TASK DIRECTIONS:
When you find the line with "Al6N5P [P3m1] /" among the records below, reproduce it and each line after it exactly, ending with the line with "ordered In0.5Al0.5N [P-6m2]".

DATA FOR THE TASK:
______________________________
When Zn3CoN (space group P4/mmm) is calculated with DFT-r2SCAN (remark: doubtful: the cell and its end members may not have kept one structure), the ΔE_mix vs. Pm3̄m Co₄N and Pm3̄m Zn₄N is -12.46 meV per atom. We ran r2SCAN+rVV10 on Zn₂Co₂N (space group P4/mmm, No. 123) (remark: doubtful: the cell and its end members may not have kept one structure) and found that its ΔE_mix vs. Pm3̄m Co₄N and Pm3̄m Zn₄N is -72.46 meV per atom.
______________________________
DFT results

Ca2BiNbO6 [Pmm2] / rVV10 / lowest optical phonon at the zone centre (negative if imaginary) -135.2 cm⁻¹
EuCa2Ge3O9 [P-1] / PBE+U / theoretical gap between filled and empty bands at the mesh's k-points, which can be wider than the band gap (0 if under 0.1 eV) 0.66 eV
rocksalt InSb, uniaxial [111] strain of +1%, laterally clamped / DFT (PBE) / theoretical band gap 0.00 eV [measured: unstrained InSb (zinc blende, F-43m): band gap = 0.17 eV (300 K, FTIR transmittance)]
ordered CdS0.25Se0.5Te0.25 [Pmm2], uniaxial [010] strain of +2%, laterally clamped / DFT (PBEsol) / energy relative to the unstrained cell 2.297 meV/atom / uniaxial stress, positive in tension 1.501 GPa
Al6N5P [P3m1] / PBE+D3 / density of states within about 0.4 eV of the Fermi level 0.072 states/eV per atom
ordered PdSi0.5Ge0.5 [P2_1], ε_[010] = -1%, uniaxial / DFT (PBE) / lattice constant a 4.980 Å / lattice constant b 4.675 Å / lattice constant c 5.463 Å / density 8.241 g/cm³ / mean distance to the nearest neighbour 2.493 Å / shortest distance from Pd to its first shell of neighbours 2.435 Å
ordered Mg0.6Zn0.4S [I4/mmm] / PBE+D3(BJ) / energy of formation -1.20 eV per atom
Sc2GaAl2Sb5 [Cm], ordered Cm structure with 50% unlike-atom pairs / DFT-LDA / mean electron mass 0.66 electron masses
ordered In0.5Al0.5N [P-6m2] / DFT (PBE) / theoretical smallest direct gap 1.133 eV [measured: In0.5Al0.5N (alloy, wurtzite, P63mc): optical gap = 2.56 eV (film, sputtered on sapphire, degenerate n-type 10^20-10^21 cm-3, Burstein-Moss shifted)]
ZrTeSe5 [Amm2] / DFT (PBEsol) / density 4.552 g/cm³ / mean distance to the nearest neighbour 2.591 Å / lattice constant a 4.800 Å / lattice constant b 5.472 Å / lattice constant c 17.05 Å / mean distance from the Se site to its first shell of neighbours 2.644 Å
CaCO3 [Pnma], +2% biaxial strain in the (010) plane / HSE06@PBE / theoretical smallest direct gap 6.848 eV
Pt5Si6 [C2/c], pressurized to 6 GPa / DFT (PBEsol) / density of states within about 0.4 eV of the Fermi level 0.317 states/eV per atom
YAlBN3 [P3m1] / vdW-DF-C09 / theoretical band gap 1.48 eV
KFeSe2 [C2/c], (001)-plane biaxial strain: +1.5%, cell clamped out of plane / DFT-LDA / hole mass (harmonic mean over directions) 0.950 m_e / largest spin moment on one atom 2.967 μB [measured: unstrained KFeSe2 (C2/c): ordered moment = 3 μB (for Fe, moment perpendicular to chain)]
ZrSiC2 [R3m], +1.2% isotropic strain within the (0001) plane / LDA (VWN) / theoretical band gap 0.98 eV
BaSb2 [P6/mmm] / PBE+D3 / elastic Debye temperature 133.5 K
______________________________
ANSWER BOX:
Al6N5P [P3m1] / PBE+D3 / density of states within about 0.4 eV of the Fermi level 0.072 states/eV per atom
ordered PdSi0.5Ge0.5 [P2_1], ε_[010] = -1%, uniaxial / DFT (PBE) / lattice constant a 4.980 Å / lattice constant b 4.675 Å / lattice constant c 5.463 Å / density 8.241 g/cm³ / mean distance to the nearest neighbour 2.493 Å / shortest distance from Pd to its first shell of neighbours 2.435 Å
ordered Mg0.6Zn0.4S [I4/mmm] / PBE+D3(BJ) / energy of formation -1.20 eV per atom
Sc2GaAl2Sb5 [Cm], ordered Cm structure with 50% unlike-atom pairs / DFT-LDA / mean electron mass 0.66 electron masses
ordered In0.5Al0.5N [P-6m2] / DFT (PBE) / theoretical smallest direct gap 1.133 eV [measured: In0.5Al0.5N (alloy, wurtzite, P63mc): optical gap = 2.56 eV (film, sputtered on sapphire, degenerate n-type 10^20-10^21 cm-3, Burstein-Moss shifted)]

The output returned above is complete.